On the final day of the ’11-’12 Ohio HS basketball season, with four champions being crowned, the stars were out in the hopes of becoming legends….

Kevin Johnson

  • Kevin Johnson – ’13 Cincinnati Summit PG/SG: Dominating the game offensively is something that Johnson has done many times, doing so in the State Championship game while playing through foul trouble and shooting only nine shots is something different. The 6’2 combo guard played an excellent floor game by drawing help and dishing it underneath to big men, or to the corners to three-point shooters, for a game high 8 assists in Summit’s win. As athletic a guard as there is in Ohio in his junior class Johnson stunned defenders with hesitation moves and attacked the rim at top speed, scoring three times around the rim in the third quarter for the majority of his 11 points. When the hesitation move caused defenders to jump back “KJ” also showed his confidence in his shooting stroke, pulling up for a smooth jumper from about 17 feet and knocking it in.
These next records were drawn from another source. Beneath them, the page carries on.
H 8.084 4.675 12.379
H -4.046 7.006 12.378
H -1.352 6.998 12.376
H 1.347 7.009 12.386
H 4.043 7.006 12.379
H 6.742 7.006 12.387
H -5.388 9.341 12.375
H -2.7 9.341 12.383
H -0.005 9.343 12.384
H 2.701 9.347 12.381
H 5.397 9.338 12.383
H -4.058 11.677 12.377
H -1.348 11.676 12.383
H 1.328 11.663 12.354
H 4.127 11.675 12.38
Hf 11.151 2.018 14.09
O -0.201 2.948 14.243
H 7.474 1.003 14.354
O 9.501 1.14 14.493
H 0.303 2.167 14.524
H 1.207 4.426 14.543
H 1.69 10.371 14.511
H 7.321 10.415 14.491
H 4.815 10.512 14.546
H -3 6.202 14.56
H 8.89 4.271 14.684
H -0.497 4.884 14.756
O 12.332 0.705 14.967
C 0.248 4.12 14.972
C 8.278 0.767 15.066
O 10.803 3.624 15.125
C 5.423 11.02 15.308
C 9.675 4.412 15.441
C 6.771 10.343 15.432
C 1.513 10.97 15.407
C 10.066 5.874 15.514
H 9.196 6.497 15.735
H 6.649 9.285 15.674
H 0.54 10.692 15.819
H 8.106 1.376 15.962
H 2.286 10.73 16.139
H -6.118 10.814 16.216
H -2.67 6.031 16.294
H 4.874 10.954 16.256
C 0.346 3.835 16.449
H 9.264 4.079 16.402
H 1.07 3.041 16.651
H -0.625 3.54 16.844
H 0.682 4.732 16.973

The free adsorbate (C8H20HfO4), relaxed in r2SCAN+rVV10:
33
C8H20HfO4
Hf -0.472 -0.421 -0.128
C -2.201 3.021 -0.048
C -2.164 2.137 -1.28
O -1.446 0.96 -1.043
H -2.77 3.932 -0.242
H -2.667 2.492 0.785
H -1.189 3.303 0.249
H -3.183 1.878 -1.591
H -1.698 2.674 -2.116
C 2.347 1.786 -1.424
C 2.581 0.356 -0.978
O 1.393 -0.245 -0.546
H 1.957 2.383 -0.597
H 1.623 1.816 -2.24
H 3.278 2.242 -1.768
H 3.31 0.329 -0.158
H 3 -0.234 -1.802
C 1.144 0.391 3.228
C -0.325 0.037 3.101
O -0.681 -0.195 1.769
H 1.766 -0.419 2.841
H 1.369 1.295 2.658
H 1.412 0.566 4.272
H -0.945 0.851 3.498
H -0.55 -0.858 3.693
C 0.05 -4.109 -1.463
C -1.276 -3.474 -1.091
O -1.108 -2.154 -0.667
H 0.528 -3.549 -2.269
H 0.724 -4.113 -0.604
H -0.094 -5.139 -1.795
H -1.955 -3.49 -1.953
H -1.757 -4.05 -0.29

Relaxed structures from a DFT study of Cl on O's site in amorphous In-Zn oxide (In:Zn = 2:1)

They can include metastable forms and reference structures, such as a clean host or a free molecule. Learned potentials proposed many of the starting structures, and made any amorphous part.

A periodic cell (ClIn48O95Zn24, charge +1), relaxed in r2SCAN:
168
Lattice="13.0218 0 0 0 13.0218 0 0 0 13.0218" pbc="T T T"
O 3.664 4.822 0.264
In 0.008 7.552 0.274
O 2.672 1.082 0.358
O 2.219 7.714 0.404
O 10.916 7.963 0.527
O 5.126 2.021 0.615
O 2.572 11.004 0.602
Zn 12.826 4.643 0.786
Zn 9.854 6.293 0.841
Zn 3.291 9.298 0.931
O 0.315 12.857 0.894
In 6.981 2.762 1.016
In 5.832 5.907 1.045
Zn 7.232 8.711 0.973
O 6.447 12.294 1.028
In 3.266 2.957 1.122
O 10.861 4.334 1.088
O 1.001 3.244 1.284
O 5.234 9.37 1.308
In 8.454 11.748 1.346
O 10.181 0.063 1.422
O 11.569 10.365 1.443
O 7.757 6.872 1.483
O 0.386 6.273 1.922
In 2.321 12.594 1.904
O 8.551 9.746 2.058
In 2.441 6.787 2.326
In 12.017 12.135 2.334
In 10.554 8.825 2.436
O 6.248 4.299 2.509
O 4.514 6.627 2.639
O 7.419 1.702 2.797
O 10.409 6.495 2.819
O 2.73 8.876 2.91
O 3.151 3.757 3.039
O 3.883 0.256 3.086
Zn 9.405 0.834 3.146
In 10.473 4.247 3.13
O 0.908 11.554 3.146
In 5.987 12.796 3.078
In 4.887 8.825 3.323
O 8.13 12.27 3.4
In 8.408 6.78 3.621
O 1.036 1.531 3.728
O 12.341 8.62 3.668
In 1.241 3.624 3.768
In 4.689 4.819 3.837
In 12.609 6.561 3.89
O 5.837 10.689 3.865
O 10.375 2.349 3.984
O 6.838 8.095 3.987
In 1.106 9.732 4.016
O 11.21 12.895 4.026
O 12.356 4.482 4.09
O 8.664 4.763 4.071
In 7.309 3.21 4.231
In 7.95 10.139 4.171
O 1.757 6.355 4.251
O 9.543 8.641 4.316
Zn 12.259 1.453 4.421
Zn 2.648 0.79 4.471
O 5.444 3.369 5.315
O 5.927 12.94 5.301
O 4.778 6.079 5.491
O 4.385 8.78 5.454
Cl 2.724 11.479 5.506
In 11.201 8.75 5.646
O 9.063 11.263 5.627
Zn 10.949 11.862 5.638
Zn 7.893 12.986 5.749
O 8.082 1.984 5.753
O 1.541 4.129 5.788
In 2.835 7.265 5.815
O 11.631 6.679 5.855
O 1.331 8.726 5.855
O 12.286 10.488 5.864
In 5.171 10.927 5.886
Zn 5.079 1.513 6.031
In 6.219 7.733 5.981
O 3.146 1.302 6.224
In 10.148 2.344 6.202
O 12.324 2.382 6.183
O 7.938 6.594 6.433
In 12.594 4.593 6.484
O 6.877 9.745 6.476
O 10.732 0.326 6.831
Zn 9.854 6.355 6.808
O 10.492 4.388 6.935
Zn 2.107 2.8 6.964
In 4.85 4.707 7.061
In 0.931 10.259 7.24
O 9.91 8.739 7.329
Zn 12.653 0.897 7.426
In 8.542 10.519 7.526
Zn 7.392 2.594 7.602
O 3.141 6.201 7.635
Zn 2.57 0.199 7.715
O 7.934 12.646 7.717
O 5.822 1.504 7.838
O 0.855 12.326 7.794
O 4.861 11.159 8.006
O 3.646 3.433 8.147
O 6.622 4.377 8.096
O 5.672 7.577 8.072
O 9.213 2.254 8.203
O 0.381 5.078 8.347
O 1.233 1.947 8.487
In 7.354 6.306 8.495
O 2.396 9.377 8.625
Zn 5.829 9.472 8.583
In 9.761 0.201 8.742
O 9.466 6.202 8.894
O 12.665 10.189 8.95
In 6.174 12.654 8.889
In 9.76 4.111 8.961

When Johnson plays with that high of a level of decision making there aren’t many better guards out there.
  • Caris Levert – ’12 Pickerington Central SG: The 6’5 guard just continues to move up the rankings with his ever improving all-around play. A big time shooter with a quick release that is able to hit a variety of shots Levert stroked jumpers off the dribble, including two mid-range jumpers off killer crossovers, and also hit shots curling around double-screens. Levert has really improved his handle, including his previously mentioned crossover, and now possesses a complete offensive arsenal of moves and scoring skills. Ohio University is getting themselves a great player in Levert who is only going to get better as he continues to add weight to his feet. Levert finished with a game high 20 points in leading his team to a State Championship in Division I.
  • Nigel Hayes – ’13 Toledo Whitmer PF: Back to back baseline dunks early in the third quarter from the powerful 6’7 forward had the fans excited but it was the agility of Hayes, not the raw power, that impressed us. For the second day in a row Hayes showed off an improved handle, playing with patience and displaying good vision as to when to pick spots to attack the defense. Playing as his team’s top perimeter and post scorer the junior finished with 15 points, 9 rebounds, and 3 assists. Hayes was probably the most impressive player of the Final Four with his improving skill set, athletic abilities, and intensity.
  • Caris Levert

    Reggie McAdams – ’12 Elida SF: The University of Akron got themselves a recruiting steal with McAdams, that cannot be overstated. The 6’6 wing showed that he can take over stretches of a game on the biggest stage as he scored 12 first quarter points, before finishing with a game high 24, in a two point loss to Dayton Dunbar in the D2 State Championship game. McAdams had his shooting stroke tuned in early as he knocked down four three-pointers in the game, all of them closely contested by taller Dunbar defenders. With his team’s guards being hounded into turnovers McAdams also assumed some ballhandling responsibilities and was able to create chances in the lane even against the quickest of defenders. With his high level athleticism and versatility on full display at OSU McAdams left no doubt that he is one of Ohio’s top talents.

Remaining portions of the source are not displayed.